How to query the Google Search Console API with EcommerceTools

EcommerceTools makes it quick and easy to query the Google Search Console API and display the data in Pandas. Here's how to do it.

How to query the Google Search Console API with EcommerceTools
Picture by Pixabay, Pexels.
20 minutes to read

The Google Search Console (GSC) API is a great source of information for those working in SEO, marketing, or ecommerce. It can tell you which of your pages are appearing in Google search results, how many people are clicking through to your site, and which keywords are driving the impressions and clicks.

While you can query the Google Search Console API using Python, the standard approach is a bit long-winded, and requires quite a bit of code to authenticate, fetch, and display the data in a Pandas dataframe.

To make querying GSC data much easier, I added this functionality to my EcommerceTools package. EcommerceTools makes querying GSC very easy, and requires very little code. In this project, I’ll explain how you can use it to run some common GSC queries and display and manipulate the data in Pandas, all inside the comfort of a Jupyter notebook.

Load the packages

First, open a Jupyter notebook and import the pandas package and the seo module from my ecommercetools Python package. If you don’t have EcommerceTools, you can install it by entering !pip3 install ecommercetools into a cell in your notebook and then executing it with shift and enter. As some columns are wider, you can use the Pandas set_option() function to increase the maximum column width.

!pip3 install ecommercetools
import pandas as pd
from ecommercetools import seo
pd.set_option('max_colwidth', 100)

Define some constants

To save typing in lots of repetitive values throughout your Jupyter notebook, you can create a few constants to refer to in the code. You’ll need one called key containing the path to your client secrets JSON keyfile, which you can obtain from the Google API Console. You’ll need another to hold the URL of the site you want to query, and the start and end date for the period you wish to extract via the GSC API.

key = "google-search-console.json"
site_url = "http://flyandlure.org"
start_date = "2019-01-01"
end_date = "2020-12-31"

Fetch clicks, impressions, CTR, and average position by page

One of the most common Google Search Console API queries you’ll want to perform will be one to extract the number of clicks and impressions each page has generated, plus the click-through rate (CTR), and the average position or rank in the Google search results. You don’t need to tell the GSC API that you want it to return page, clicks, impressions, ctr, or position metrics, as they get returned by default with all API queries.

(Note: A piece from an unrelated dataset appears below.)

Output of a DFT surrogate (not first-principles results):

With ML-r2SCAN, we obtain for InAuSiTe₄ (I4̄) a shear modulus of 16.7 GPa.

Calculations on amorphous Si88Y12 oxide with ML-r2SCAN+rVV10 (remark: a learned potential made the glass) yield a Young's modulus of 68 GPa.

With ML-r2SCAN, we obtain for NiRuCaSi₂ (I4̄m2) a bulk modulus of 122 GPa.

With ML-r2SCAN with HSE06 band edges, we obtain for a hydrogen interstitial in WSc₂O₆ (P4₂/mnm) (remark: further charges may be stable) a transition level above valence band (+1/0) of 3.27 eV.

To run the query, we simply create a Pandas dictionary called a payload which contains the API query parameters we want to run. In the example below, we’re requesting the standard metrics for each page, over our chosen period.

payload = {
    'startDate': start_date, 
    'endDate': end_date,
    'dimensions': ["page"],  
    'rowLimit': 10000,
    'startRow': 0
}

df = seo.query_google_search_console(key, site_url, payload)
df.sort_values(by='clicks', ascending=False).head()

If you want to control the number of results returned you can adjust the rowLimit value. Changing the startRow value allows you to paginate your API query, so it can return more than the maximum amount when spread over multiple queries.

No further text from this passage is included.